Ingredients:
- 1.5 pounds boneless chicken breasts, cut into 1-inch cubes
- 1 tablespoon olive oil
- 1 small yellow onion, diced
- 1 teaspoon chipotle powder
- 1 teaspoon dried oregano
- 1 teaspoon cumin
- 1 teaspoon salt
- 4 cloves garlic, finely minced
- 1/2 cup chicken broth
- 1 (15-ounce) can black beans, rinsed and drained
- 1 (4-ounce) can diced green chiles
- 1 (15-ounce) can fire roasted diced tomatoes
- 1 cup full-fat coconut milk
- 1 cup sweet corn
- 3 ounces shredded cheddar cheese
- 3 ounces shredded Monterey Jack cheese
- Sliced green onion, for garnish
- Chopped cilantro, for garnish
- White rice, for serving
- Greek yogurt, for serving
Instructions:
- Preheat oven: Preheat oven to 400°F (200°C).
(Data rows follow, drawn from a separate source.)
Simulation summary

Within HSE06, ordered Cs$_{1.5}$Na$_{0.5}$S in P2$_{1}$/m is found to have a calculated band-gap energy of 3.44 eV.
CeGaSbO6 in P312 was studied in r²SCAN, where its calculated direct band gap equals 1.87 eV.
α-S in Fddd was studied in BSE on r2SCAN, where its linear dichroism at the S 1s absorption edge equals 0.83 Mb and its Bethe-Salpeter exciton binding energy E$_{b}$ of the first S 1s absorption peak equals 2.0 eV.
Within r²SCAN, YCu$_{3}$Te$_{3}$ in R-3 is found to have a crystal density of 6.58 g/cm^3, an energy above the convex hull of competing phases of 45 meV/atom and a cohesive energy E$_{c}$ of 3.84 eV/atom. Experiment gives YCu3Te3 (trigonal, P-3) a density of 6.3 g/cm³ (X-ray).
Within r²SCAN, the RuRh$_{4}$ (01-18) surface in R-3m is found to have an E$_{surf}$ of 2.51 J/m2.
Within r2SCAN, from the Fermi surface, MoP in P-6m2 is found to have a mean plasma energy ħω_p of 5.51 eV.
Within r²SCAN, SnSb$_{2}$Te$_{4}$ in R-3m is found to have a G of 17 GPa and a Young's modulus of 41 GPa.
the SrLa$_{2}$WO$_{7}$ (100) surface in P2$_{1}$/c was studied in r²SCAN, where its E$_{surf}$ equals 0.84 J/m2.
Within HSE06, rhombohedral C3S is found to have a κ$_{lat}$ (a axis, 300 K, HSE06 BTE) of 2.77 W/(m·K), a lattice contribution to the thermal conductivity along b at 300 K (Boltzmann transport, HSE06 hybrid functional) of 2.77 W/(m·K), a lattice part of the thermal conductivity parallel to c at 300 K (Boltzmann transport theory, HSE06 hybrid DFT) of 2.49 W/(m·K), a phonon mean free path at which the normalized cumulative κ$_{L}$ reaches 0.5 (BTE with HSE06, T = 300 K) of 13.0 nm, an average isotopically pure lattice thermal conductivity at 300 K (BTE, HSE06) of 2.68 W/(m·K) and a relative weight of the four-phonon channel in the scattering of phonons that carry heat, from HSE06-based Boltzmann transport at 300 K of 11.0 %.
Within AMSET (on r2SCAN's bands), BaO3 in Aea2 is found to have an electron mobility in the photodiode of 2.8 cm² V⁻¹ s⁻¹ and a photodiode hole mobility μ$_{h}$ of 1.0 cm² V⁻¹ s⁻¹.
CuMg$_{2}$InS$_{4}$ in I-42m was studied in r²SCAN, where its lattice thermal conductivity along the a axis at 300 K from the Boltzmann transport equation with r2SCAN equals 8.88 W/(m·K), its κ$_{ph}$(300 K) parallel to b from the Peierls–Boltzmann equation at the r²SCAN level equals 8.88 W/(m·K), its c-axis κ$_{lat}$ at 300 K from first-principles Boltzmann transport (r²SCAN) equals 6.74 W/(m·K), its cutoff MFP giving half of the total lattice thermal conductivity at 300 K by the BTE with the r2SCAN meta-GGA equals 118.3 nm, its isotopically pure average lattice thermal conductivity at 300 K (r2SCAN, BTE) equals 8.23 W/(m·K) and its τ$_{4ph}$⁻¹/τ$_{tot}$⁻¹ for heat-carrying modes (r2SCAN-BTE, T = 300 K) equals 16.3 %.
ordered ZnTe$_{0.25}$S$_{0.75}$ in R3m (temperature: 300, grain: 20, mass of: Zn, mass: 112.4) was studied in Boltzmann equation in r2SCAN+rVV10, with Zn's mass set to 112.4, where its average lattice thermal conductivity at 300 K for a grain size of 20 nm (BTE, r2SCAN, atomic mass of one element modified) equals 2.43 W/(m·K).
Within r²SCAN, AgGaGeO$_{4}$ in R3c is found to have a compression modulus of 45 GPa.
Cu$_{2}$MgSiTeSe$_{3}$ in Cm was studied in r²SCAN, where its crystal density equals 4.85 g/cm^3, its energy above the convex hull of competing phases equals 49 meV/atom and its cohesive energy E$_{c}$ equals 3.56 eV/atom.
Within HSE06, Li$_{2}$MnCrO$_{4}$ in C2/m is found to have a calculated direct band gap of 2.77 eV.
beryllium diphosphide (BeP$_{2}$) in C2/c was studied in r2SCAN's bands fitted to HSE06's (with spin-orbit coupling), where its band-gap energy of the bands employed, from HSE06 with spin-orbit coupling (SOC) equals 1.53 eV.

- Brown chicken: Heat olive oil in a large oven-safe skillet over medium-high heat. Add chicken and season with salt and pepper. Cook until browned on all sides. Remove from skillet and set aside.
- Sauté aromatics: Add onion to skillet and cook until softened. Stir in chipotle powder, oregano, cumin, and garlic. Cook for 1-2 minutes.
- Deglaze and add ingredients: Deglaze skillet with chicken broth. Add black beans, green chiles, diced tomatoes, coconut milk, and corn. Bring to a simmer.
- Return chicken: Return chicken to skillet and nestle into sauce.
- Top and bake: Top with shredded cheeses and bake for 5-10 minutes, or until cheese is melted and bubbly. Broil for 1-2 minutes for a browned top.
- Serve: Serve over white rice. Top with chopped cilantro, green onion, and a dollop of Greek yogurt.
Optional additions:
- For extra heat: Add more chipotle powder or a pinch of red pepper flakes.
- For a smoky flavor: Add a teaspoon of smoked paprika.
- For a tangy kick: Add a tablespoon of lime juice or orange zest.
- For additional vegetables: Add diced bell peppers, mushrooms, or spinach.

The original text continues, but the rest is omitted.